After installation, the basic menu of commands can be accessed with `vdtk --help`. We make several experiments/tools
available for use:

| Command | Details |
| ----------- | ----------- |
| vocab-stats | Run with `vdtk vocab-stats DATASET_JSON_PATH`. Compute basic token-level vocab statistics |
| ngram-stats | Run with `vdtk ngram-stats DATASET_JSON_PATH`. Compute n-gram statistics, EVS@N and ED@N |
| caption-stats | Run with `vdtk caption-stats DATASET_JSON_PATH`. Compute caption-level dataset statistics |
| semantic-variance | Run with `vdtk semantic-variance DATASET_JSON_PATH`. Compute within-sample BERT embedding semantic variance |
| coreset | Run with `vdtk coreset DATASET_JSON_PATH`. Compute the caption coreset from the training split needed to solve the validation split |
| concept-overlap | Run with `vdtk concept-overlap DATASET_JSON_PATH`. Compute the concept overlap between popular feature extractors, and the dataset |
| concept-leave-one-out | Run with `vdtk concept-leave-one-out DATASET_JSON_PATH`. Compute the performance with a coreset of concept captions |
| leave-one-out | Run with `vdtk leave-one-out DATASET_JSON_PATH`. Compute leave-one-out ground truth performance on a dataset with multiple ground truths |

Additionally, several commands take multiple dataset JSONs, which can be used to compare different runs, or different datasets.

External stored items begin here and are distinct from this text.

Relaxed structures from a DFT study of Sn on In's site next to Zn on Ga's site in InGaZnO4 (P2/m)

They can include metastable forms and reference structures, such as a clean host or a free molecule. Learned potentials proposed many of the starting structures, and made any amorphous part.

A periodic cell (Ga23In23O96SnZn25, charge +1, net moment 1 μB), relaxed in HSEsol:
168
Lattice="-9.4319 3.2695 -8.5301 -1.9852 -9.8084 8.5301 -7.6937 6.5389 8.5301" pbc="T T T"
O -11.374 4.908 -5.394
O -8.533 3.269 -5.255
In -10.432 -0.005 -4.271
In -7.571 1.636 -4.262
In -10.432 3.276 -4.286
O -12.323 3.27 -3.291
O -9.493 -1.641 -3.162
O -6.607 0.007 -3.23
O -9.504 1.639 -3.15
Zn -12.375 -0.003 -1.322
Zn -12.381 3.287 -1.331
Zn -12.354 6.546 -1.312
Ga -9.497 -1.652 -1.238
Zn -6.602 -0.086 -1.25
Ga -9.606 1.64 -1.239
Ga -3.763 1.627 -1.223
Zn -6.606 3.35 -1.247
Ga -9.5 4.929 -1.249
Ga -15.189 8.177 -1.209
O -10.427 -0.033 -1.056
O -4.644 -0.021 -1.07
O -7.689 1.632 -1.11
O -10.433 3.313 -1.058
O -10.393 -3.28 -1.018
O -7.672 -1.683 -0.947
O -13.352 1.643 -0.904
O -13.359 4.912 -0.903
O -9.465 1.641 0.752
O -9.472 -4.908 0.92
O -9.47 -1.624 0.925
O -3.76 -1.647 0.905
O -6.702 -0.047 0.916
O -3.771 1.626 0.902
O -6.705 3.317 0.921
O -15.183 4.903 0.914
O -9.475 4.907 0.921
O -15.18 8.167 0.919
O -12.443 -3.269 1.026
O -6.74 -3.276 1.042
O -12.424 0.005 1.05
O -1.025 -0.003 1.029
O -12.442 6.544 1.034
O -12.43 3.276 1.066
Ga -7.642 -4.911 1.231
Ga -13.34 -1.632 1.212
Ga -7.634 -1.632 1.22
Ga -1.929 -1.635 1.221
Ga -13.335 1.638 1.221
Ga -13.344 4.91 1.225
Zn -10.482 -6.54 1.303
Zn -10.481 -3.27 1.286
Zn -4.78 -3.269 1.301
Zn -10.458 0.021 1.254
Zn -4.777 -0.012 1.295
Zn -7.603 1.634 1.33
Zn -10.46 3.259 1.251
Zn -16.186 6.538 1.321
O -13.34 -1.625 3.146
O -1.935 -1.636 3.147
O -7.651 -4.914 3.168
O -7.644 -1.598 3.165
O -13.331 1.633 3.163
O -13.351 4.913 3.163
O -7.647 4.868 3.165
O -13.357 8.175 3.168
O -10.518 -3.257 3.259
O -4.823 -3.269 3.265
O -4.843 0.006 3.263
O -10.46 0.103 3.261
O -7.732 1.634 3.288
O -10.458 3.167 3.258
O -16.227 3.269 3.28
O -4.838 3.266 3.266
O -16.226 6.537 3.285
O -10.526 6.527 3.265
In -12.412 -3.267 4.244
In -9.552 -1.636 4.245
In -3.854 -1.633 4.246
In -12.409 -0.002 4.249
In -3.849 1.638 4.244
In -12.408 3.271 4.237
In -9.551 4.906 4.248
In -6.705 -6.54 4.292
In -9.558 -4.902 4.275
In -3.853 -4.907 4.267
In -6.701 -3.27 4.26
In -15.264 -1.635 4.257
In -6.695 -0.004 4.318
In -15.266 1.631 4.271
Sn -9.548 1.635 4.301
In -6.694 3.273 4.315
In -15.265 4.902 4.292
In -12.411 6.542 4.28
O -14.298 -3.268 5.248
O -2.89 -3.263 5.248
O -8.601 -6.547 5.303
O -2.88 -6.541 5.263
O -8.584 -3.251 5.254
O -11.451 -1.611 5.347
O -14.284 0 5.256
O -8.651 0.06 5.282
O -8.649 3.207 5.28
O -14.275 3.257 5.257
O -11.447 4.869 5.347
O -5.751 -8.181 5.376
O -11.479 -4.893 5.355
O -5.76 -4.894 5.382
O -5.764 -1.637 5.39
O -17.176 1.63 5.381
O -11.36 1.635 5.358
O -5.754 1.634 5.393
Zn -2.917 -6.54 7.23
Zn -8.623 -3.252 7.225
Zn -14.334 -0.005 7.229
Zn -14.332 3.242 7.226
Zn -8.617 6.538 7.229
Ga -5.754 -4.9 7.313
Ga -11.467 -1.622 7.294
Ga -5.759 -1.637 7.325
Zn -8.624 0 7.28
Ga -17.176 1.628 7.312
Ga -11.455 1.632 7.338
Ga -5.761 1.637 7.329
Zn -8.619 3.267 7.278
Ga -11.45 4.884 7.294
O -6.637 -6.54 7.479
O -6.668 -3.268 7.516
O -12.38 -3.247 7.486
O -18.082 -0.003 7.509
O -12.369 0.011 7.465
O -6.668 -0.002 7.491
O -12.367 3.256 7.476
O -6.667 3.272 7.487
O -3.916 -8.178 7.615
O -9.663 -4.861 7.58
O -3.922 -4.901 7.62
O -15.342 -1.635 7.615
O -9.638 -1.629 7.609
O -15.343 1.622 7.617
O -9.628 1.635 7.635
O -9.623 4.9 7.606
O -5.743 -4.904 9.448
O -11.464 -1.624 9.437
O -11.463 1.631 9.443
O -5.741 -1.632 9.453
O -8.727 -3.268 9.568
O -14.426 -0.003 9.561
O -8.716 -0.006 9.561
O -8.713 3.267 9.562
Ga -3.918 -8.175 9.737
Ga -9.623 -4.908 9.75
Zn -6.763 -6.539 9.826
Zn -12.469 -3.262 9.823
Zn -6.761 -3.273 9.827
Ga -15.332 -1.634 9.764
Ga -9.632 -1.638 9.758
Zn -12.474 -0.001 9.849
Zn -6.755 -0.003 9.85
Ga -9.625 1.632 9.764
O -9.634 -1.64 11.685
O -9.634 1.63 11.682
O -6.8 -3.272 11.799
O -12.516 -0.002 11.809
In -8.685 -3.271 12.792
In -11.541 -1.638 12.798
In -8.689 -0.007 12.795
O -10.57 -3.286 13.787
O -7.748 -4.904 13.915

A periodic cell (Ga23In23O96SnZn25), relaxed in HSEsol:
168
Lattice="-9.4319 3.2695 -8.5301 -1.9852 -9.8084 8.5301 -7.6937 6.5389 8.5301" pbc="T T T"
O -11.369 4.9 -5.388
O -8.532 3.257 -5.244
In -10.429 0.003 -4.256
In -10.429 3.268 -4.264
In -7.578 1.636 -4.171
O -6.587 -0.027 -3.252
O -12.325 3.272 -3.279
O -9.491 -1.651 -3.169
O -9.53 1.637 -3.153
Zn -12.348 -0.002 -1.313
Zn -12.35 3.275 -1.314
Zn -12.352 6.541 -1.305
Ga -9.491 -1.646 -1.241
Zn -6.648 -0.008 -1.244
Ga -9.495 1.637 -1.192
Ga -3.774 1.63 -1.224
Zn -6.65 3.276 -1.242
Ga -9.492 4.92 -1.246
Ga -15.191 8.173 -1.215
O -10.404 -0.031 -1.067
O -4.657 -0.012 -1.067
O -7.659 1.634 -1.069
O -10.405 3.306 -1.065
O -10.393 -3.28 -1.02
O -7.67 -1.671 -0.948
O -13.353 1.636 -0.908
O -13.361 4.905 -0.911
O -9.556 1.637 0.819
O -9.475 -4.916 0.917
O -9.472 -1.634 0.933
O -3.759 -1.648 0.897
O -3.769 1.627 0.909
O -15.187 4.911 0.913
O -9.478 4.912 0.935
O -15.182 8.169 0.905
O -12.444 -3.272 1.029
O -6.738 -3.28 1.028
O -6.691 -0.076 0.969
O -12.436 -0.005 1.049
O -1.022 -0.004 1.021
O -12.442 3.276 1.05
O -6.694 3.345 0.979
O -12.447 6.545 1.029
Ga -7.642 -4.91 1.225
Ga -13.345 -1.636 1.213
Ga -7.633 -1.635 1.216
Ga -1.931 -1.634 1.224
Ga -13.335 1.634 1.217
Zn -7.638 1.634 1.205
Ga -13.349 4.908 1.219
Zn -10.481 -6.548 1.324
Zn -10.48 -3.273 1.285
Zn -4.783 -3.264 1.301
Zn -10.471 0.012 1.263
Zn -4.782 -0.011 1.29
Zn -10.473 3.263 1.261
Zn -16.185 6.545 1.337
O -13.342 -1.63 3.15
O -1.946 -1.635 3.144
O -13.343 4.899 3.149
O -7.643 -4.901 3.152
O -7.653 -1.616 3.17
O -13.329 1.63 3.161
O -7.656 4.889 3.175
O -13.364 8.177 3.169
O -10.519 -3.26 3.258
O -4.823 -3.265 3.264
O -4.827 0.005 3.265
O -10.472 0.086 3.278
O -7.74 1.634 3.258
O -10.471 3.182 3.275
O -16.225 3.267 3.27
O -4.821 3.264 3.271
O -16.225 6.548 3.294
O -10.527 6.533 3.265
In -12.411 -3.272 4.245
In -12.409 3.271 4.246
In -6.708 -6.536 4.283
In -9.555 -4.904 4.269
In -3.853 -4.903 4.267
In -6.703 -3.268 4.264
In -15.266 -1.639 4.264
In -9.553 -1.64 4.253
In -3.853 -1.631 4.255
In -12.41 -0.004 4.254
In -6.701 0.003 4.271
In -15.266 1.63 4.264
Sn -9.542 1.635 4.275
In -3.847 1.634 4.253
In -6.701 3.266 4.273
In -15.262 4.903 4.281
In -9.555 4.91 4.256
In -12.415 6.542 4.272
O -8.579 -6.511 5.281
O -2.88 -6.538 5.261
O -14.293 -3.269 5.255
O -8.586 -3.252 5.259
O -2.895 -3.266 5.251
O -14.285 0 5.257
O -8.646 0.064 5.274
O -14.278 3.25 5.254
O -8.647 3.205 5.272
O -5.75 -8.176 5.371
O -11.475 -4.886 5.355
O -5.757 -4.892 5.379
O -11.455 -1.618 5.354
O -5.77 -1.626 5.384
O -17.176 1.631 5.376
O -11.356 1.633 5.358
O -5.763 1.632 5.382
O -11.45 4.876 5.35
Zn -2.919 -6.538 7.229
Zn -8.625 -3.267 7.229
Zn -14.336 -0.005 7.231
Zn -14.336 3.259 7.226
Zn -8.622 6.54 7.236
Ga -5.76 -4.907 7.31
Ga -11.466 -1.625 7.296
Ga -5.757 -1.637 7.315
Zn -8.623 0 7.267
Ga -17.179 1.628 7.31
Ga -11.453 1.636 7.33
Ga -5.762 1.637 7.313
Zn -8.62 3.269 7.267
Ga -11.461 4.897 7.296
O -6.648 -6.541 7.481
O -12.377 -3.251 7.494
O -6.666 -3.268 7.512
O -18.082 -0.004 7.495
O -12.368 0.013 7.467
O -6.668 -0.002 7.501
O -12.368 3.257 7.468
O -6.669 3.269 7.483
O -3.922 -8.174 7.614
O -9.658 -4.871 7.591
O -3.924 -4.9 7.616
O -15.344 -1.636 7.604
O -9.636 -1.628 7.606
O -15.346 1.626 7.612
O -9.626 1.635 7.637
O -9.628 4.9 7.6
O -5.744 -4.903 9.448
O -11.463 -1.62 9.437
O -11.463 1.636 9.441
O -5.741 -1.635 9.454
O -8.727 -3.258 9.57
O -14.428 -0.006 9.554
O -8.718 -0.002 9.563
O -8.711 3.271 9.558
Ga -3.921 -8.177 9.742
Ga -9.623 -4.904 9.749
Zn -6.769 -6.54 9.823
Zn -12.47 -3.262 9.822
Zn -6.762 -3.275 9.826
Ga -15.339 -1.635 9.776
Ga -9.631 -1.633 9.758
Zn -12.475 0.004 9.844
Zn -6.753 -0.001 9.837
Ga -9.624 1.637 9.762
O -9.636 -1.636 11.686
O -9.634 1.636 11.68
O -6.8 -3.274 11.8
O -12.515 0.003 11.804
In -8.688 -3.271 12.798
In -11.545 -1.635 12.8
In -8.689 -0.003 12.79
O -10.575 -3.278 13.793
O -7.753 -4.912 13.907

Al 5.606 3.313 13.748
Al 8.15 7.678 13.674
Al 0.503 3.596 13.8
Al 5.305 8.381 13.817
Al 8.726 2.904 13.893
Al 4.033 6.065 13.93
Al 0.842 6.384 13.948
Al 4.177 10.89 13.939
Al 10.576 9.212 14.079
Al 1.136 11.154 14.316
Al 2.835 2.413 14.541
O 8.648 1.331 14.753
O -0.292 5.237 14.828
O 2.431 6.202 14.768
Al 9.34 5.735 14.918
O 6.97 8.623 14.862
O 5.527 0.476 15.011
O 4.113 3.612 14.994
O 4.255 9.42 14.975
O 5.088 6.856 15.072
O 9.649 7.624 15.107
O 0.412 0.794 15.18
O 3.032 0.758 15.231
O 6.648 2.983 15.229
O 8.978 4.017 15.192
O 0.715 9.636 15.236
O 9.444 10.249 15.226
Al 10.14 0.507 15.374
O 1.35 3.16 15.37
Al 7.018 1.177 15.592
O 7.535 5.945 15.658
Al 7.961 9.645 15.951
Al 6.506 7.32 16.135
Al 7.46 4.225 16.292
Al 4.492 0.847 16.498
Al 2.423 6.5 16.514
Al 0.617 1.984 16.64
Al -0.153 5.068 16.629
O 7.249 11.099 16.561
Al 4.342 3.973 16.724
Al 4.073 9.163 16.663
O 10.318 1.454 16.846
O 0.746 6.505 16.898
O 2.589 8.223 16.856
Al 0.979 9.108 16.892
O 9.736 5.825 16.973
Al 9.623 7.611 17.021
O 7.973 8.275 17.092
O 6.139 1.447 17.208
O 3.807 2.378 17.274
O 5.917 4.536 17.366
O 3.227 5.222 17.424
O 5.329 8.06 17.356
O 10.77 8.903 17.438
O -0.008 3.569 17.522
O 3.974 10.758 17.459
O 8.494 3.824 17.781
Al 9.542 2.459 18.036
Al 7.136 0.374 18.079
O 1.5 1.411 18.127
O 1.556 9.865 18.476
Al 9.057 5.363 18.7
O 8.482 1.189 18.768
Al 3.295 2.325 18.961
O 9.699 7.223 19.012
Al 5.071 7.683 19.068
Al 10.267 9.31 19.114
Al 1.527 -0.012 19.205
Al 5.889 4.641 19.191
O 5.901 10.797 19.251
O -0.633 11.026 19.31
Al 0.308 3.459 19.382
O 2.134 3.68 19.364
Al 2.921 5.328 19.369
O 4.645 6.017 19.438

O 3.064 12.501 11.925
O 2.371 4.057 12.263
O 4.736 5.387 12.285
Ta 4.227 7.384 12.274
Ta 7.342 8.816 12.28
Ta 1.084 8.882 12.256
O 1.223 10.776 12.274
Tc 4.144 10.777 12.272
O 5.449 12.276 12.268
O 8.446 14.745 12.263

Tc in place of one Ta atom (Ca6O66Ta23Tc, charge -4), loosely relaxed in r2SCAN:
96
Lattice="9.3324 5.388 0 0 10.7761 0 0 0 12.2868" pbc="T T T"
Ta 4.23 3.437 0.006
O 2.379 4.045 0.033
O 4.663 5.377 0.009
Ta 7.092 5.393 0.015
O 2.362 6.721 0.003
O 8.544 6.681 0.039
Ta 4.227 7.318 0.015
Ta 1.119 8.841 0.013
O 5.44 9.449 0.009
O 1.536 10.748 0.006
Ta 3.999 10.77 0.016
O 7.739 10.8 0.029
Ta 7.353 12.712 0.007
O 8.552 14.812 0.006
O 3.111 8.975 0.43
O 9.331 8.978 0.422
O 6.222 14.362 0.424
O 1.491 2.007 1.944
O 4.136 3.041 1.931
O 6.796 5.648 1.942
O 0.613 5.669 1.936
O 4.614 7.409 1.922
O 1.003 8.442 1.916
O 7.214 8.45 1.928
O 3.713 11.054 1.921
O 7.726 12.818 1.933
Ta 3.056 1.819 3.073
Ta 6.266 7.201 3.074
Ca 3.107 8.968 3.059
Ca 9.326 8.972 3.075
Ta 9.328 12.505 3.077
Ca 6.215 14.354 3.091
O 2.11 3.079 4.207
O 5.611 5.664 4.228
O 1.6 7.435 4.212
O 7.821 7.398 4.212
O 5.188 8.433 4.214
O 2.532 11.048 4.213
O 8.715 11.06 4.207
O 4.707 12.798 4.228
O 8.322 13.843 4.227
O 0 3.583 5.714
O 3.109 8.973 5.721
O 6.221 14.361 5.719
O 0.782 1.286 6.112
O 3.898 4.058 6.142
O 1.583 5.416 6.114
Ta 5.343 5.382 6.133
O 7.791 5.366 6.142
O 3.878 6.721 6.145
Ta 1.983 7.324 6.139
Ta 5.111 8.829 6.136
O 0.782 9.425 6.142
O 6.956 9.432 6.107
Ta 2.247 10.78 6.137
O 4.662 10.766 6.149
O 6.965 12.1 6.142
Ta 5.109 12.705 6.136
Ta 8.22 14.236 6.132
Ta 1.989 3.464 6.206
Ta 8.231 7.326 6.208
Ta 8.454 10.762 6.206
O 6.216 7.17 6.572
O 3.115 12.567 6.571
O 9.327 12.573 6.572
O 1.628 3.427 8.032
O 8.37 7.638 8.04
O 8.659 10.446 8.032
O 5.637 5.092 8.071
O 2.103 7.702 8.068
O 4.706 8.739 8.063
O 2.506 10.478 8.069
O 5.201 13.097 8.074
O 7.815 14.113 8.066
Ca 3.027 1.831 9.215
Tc 0.002 3.583 9.223
Ca 0.002 7.091 9.219
Ca 6.286 7.211 9.216
Ta 3.11 8.974 9.224
Ta 6.219 14.36 9.21
O 0.936 2.26 10.406
O 4.611 3.35 10.365
O 0.667 5.081 10.401
O 6.812 5.084 10.375
O 4.122 7.711 10.364
O 1.508 8.722 10.362
O 7.661 8.788 10.382
O 3.689 10.481 10.368
O 7.222 13.087 10.365
O 0.005 7.184 11.86
O 6.215 7.178 11.872
O 3.116 12.558 11.87
Ta 1.11 1.928 12.231
Ta 0.889 5.371 12.229
Ta 7.357 8.85 12.222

Appending (:baseline) to any
of the JSON file paths will treat this run as a baseline, and compute relative values and coloring accordingly (example: `vdtk score cider-d ./baseline.json:baseline ./model.json`).

| Command | Details |
| ----------- | ----------- |
| score | Run with `vdtk score [metric] DATASET_JSON_PATH_1, DATASET_JSON_PATH_2...`. Compute BLEU/METEOR/CIDEr-D/ROUGE/BERTScore/MAUVE/etc. Guaranteed to be consistent with the COCO captioning tools (for use externally). |
| clip-recall | Run with `vdtk clip-recall DATASET_JSON_PATH_1, DATASET_JSON_PATH_2...`. Compute the MRR, and Recall@K values for candidate/reference captions based on the CLIP model. |
| content-recall | Run with `vdtk content-recall DATASET_JSON_PATH_1, DATASET_JSON_PATH_2...`. Compute Noun/Verb recall for the candidates against the references. |

For more details and options, see the `--help` command for any of the commands above. Note that some tools are relatively
compute intensive. This toolkit will make use of a GPU if available and necessary, as well as a large number of CPU cores
and RAM depending on the task.